Exercise aim. Return, from the material below, each line in which "band" occurs.
(Records to use begins)
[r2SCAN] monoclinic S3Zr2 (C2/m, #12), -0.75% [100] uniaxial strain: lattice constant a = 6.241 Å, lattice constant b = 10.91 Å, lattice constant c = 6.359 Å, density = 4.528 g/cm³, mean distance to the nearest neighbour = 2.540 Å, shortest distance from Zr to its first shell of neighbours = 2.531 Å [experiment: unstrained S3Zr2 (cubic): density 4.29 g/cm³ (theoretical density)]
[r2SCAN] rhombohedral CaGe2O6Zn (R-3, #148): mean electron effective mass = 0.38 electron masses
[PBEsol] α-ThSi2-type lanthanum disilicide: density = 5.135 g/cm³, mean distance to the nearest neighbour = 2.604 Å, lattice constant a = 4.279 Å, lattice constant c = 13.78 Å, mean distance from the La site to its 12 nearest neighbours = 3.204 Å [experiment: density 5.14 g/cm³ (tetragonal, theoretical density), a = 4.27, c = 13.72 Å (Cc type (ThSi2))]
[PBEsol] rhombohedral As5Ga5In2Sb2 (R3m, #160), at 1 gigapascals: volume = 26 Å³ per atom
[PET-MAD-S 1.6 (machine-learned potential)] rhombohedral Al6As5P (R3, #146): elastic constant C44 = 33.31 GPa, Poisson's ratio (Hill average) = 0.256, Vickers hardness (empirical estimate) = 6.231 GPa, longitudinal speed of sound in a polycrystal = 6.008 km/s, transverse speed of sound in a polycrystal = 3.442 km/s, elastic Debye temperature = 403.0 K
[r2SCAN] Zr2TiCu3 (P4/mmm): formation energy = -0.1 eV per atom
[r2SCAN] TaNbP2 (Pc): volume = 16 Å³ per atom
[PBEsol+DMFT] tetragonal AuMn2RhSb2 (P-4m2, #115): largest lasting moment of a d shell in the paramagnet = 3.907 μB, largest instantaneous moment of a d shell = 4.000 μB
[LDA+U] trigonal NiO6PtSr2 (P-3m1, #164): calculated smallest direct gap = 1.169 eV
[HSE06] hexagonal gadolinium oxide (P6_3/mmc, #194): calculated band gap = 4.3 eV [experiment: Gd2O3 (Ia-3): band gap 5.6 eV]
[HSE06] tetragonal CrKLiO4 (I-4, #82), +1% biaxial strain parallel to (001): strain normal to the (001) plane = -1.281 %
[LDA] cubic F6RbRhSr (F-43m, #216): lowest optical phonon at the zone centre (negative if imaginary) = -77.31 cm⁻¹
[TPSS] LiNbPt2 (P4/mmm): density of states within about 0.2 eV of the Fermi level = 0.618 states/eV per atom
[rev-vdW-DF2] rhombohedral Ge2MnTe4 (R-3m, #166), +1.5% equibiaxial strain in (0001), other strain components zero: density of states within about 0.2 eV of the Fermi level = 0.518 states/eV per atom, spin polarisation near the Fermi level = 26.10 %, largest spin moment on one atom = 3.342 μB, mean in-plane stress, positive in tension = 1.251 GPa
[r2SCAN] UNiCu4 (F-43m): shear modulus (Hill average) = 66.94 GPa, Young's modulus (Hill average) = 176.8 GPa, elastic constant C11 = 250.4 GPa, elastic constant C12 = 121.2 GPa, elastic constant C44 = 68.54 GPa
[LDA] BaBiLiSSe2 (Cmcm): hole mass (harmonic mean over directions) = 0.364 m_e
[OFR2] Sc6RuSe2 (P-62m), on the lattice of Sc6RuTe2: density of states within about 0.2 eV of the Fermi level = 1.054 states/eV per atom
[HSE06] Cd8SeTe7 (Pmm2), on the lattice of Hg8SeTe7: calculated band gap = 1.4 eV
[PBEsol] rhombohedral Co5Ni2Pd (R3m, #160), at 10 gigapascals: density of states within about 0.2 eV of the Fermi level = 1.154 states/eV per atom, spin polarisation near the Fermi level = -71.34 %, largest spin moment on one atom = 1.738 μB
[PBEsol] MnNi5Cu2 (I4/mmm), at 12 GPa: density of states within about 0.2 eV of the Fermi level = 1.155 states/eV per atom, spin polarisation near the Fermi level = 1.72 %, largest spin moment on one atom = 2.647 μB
(Records to use ends)
(Records to use begins)
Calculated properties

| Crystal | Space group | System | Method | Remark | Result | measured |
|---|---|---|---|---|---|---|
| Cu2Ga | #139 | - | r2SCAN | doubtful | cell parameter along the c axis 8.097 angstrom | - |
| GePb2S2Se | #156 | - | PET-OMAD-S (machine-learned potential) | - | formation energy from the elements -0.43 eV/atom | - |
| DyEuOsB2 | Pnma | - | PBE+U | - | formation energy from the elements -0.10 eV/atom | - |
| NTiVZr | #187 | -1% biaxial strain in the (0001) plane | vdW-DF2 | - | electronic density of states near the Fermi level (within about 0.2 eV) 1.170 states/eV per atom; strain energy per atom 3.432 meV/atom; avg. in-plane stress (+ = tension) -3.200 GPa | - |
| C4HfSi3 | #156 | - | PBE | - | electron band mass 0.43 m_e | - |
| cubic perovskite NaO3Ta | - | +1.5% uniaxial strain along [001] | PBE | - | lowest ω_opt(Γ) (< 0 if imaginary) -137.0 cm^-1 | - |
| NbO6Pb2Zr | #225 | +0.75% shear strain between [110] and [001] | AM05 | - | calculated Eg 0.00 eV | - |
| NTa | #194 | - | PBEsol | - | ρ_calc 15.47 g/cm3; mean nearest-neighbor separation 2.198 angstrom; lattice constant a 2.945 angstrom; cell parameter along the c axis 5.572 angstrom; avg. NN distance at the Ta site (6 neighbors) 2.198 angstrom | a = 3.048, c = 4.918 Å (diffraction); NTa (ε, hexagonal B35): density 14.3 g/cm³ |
(Records to use ends)
(Records to use begins)
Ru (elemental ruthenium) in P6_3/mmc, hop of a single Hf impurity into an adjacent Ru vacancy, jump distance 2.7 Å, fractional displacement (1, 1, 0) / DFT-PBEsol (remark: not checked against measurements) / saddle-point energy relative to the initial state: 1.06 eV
(Records to use ends)
Response to the task.
[HSE06] hexagonal gadolinium oxide (P6_3/mmc, #194): calculated band gap = 4.3 eV [experiment: Gd2O3 (Ia-3): band gap 5.6 eV]
[HSE06] Cd8SeTe7 (Pmm2), on the lattice of Hg8SeTe7: calculated band gap = 1.4 eV
| C4HfSi3 | #156 | - | PBE | - | electron band mass 0.43 m_e | - |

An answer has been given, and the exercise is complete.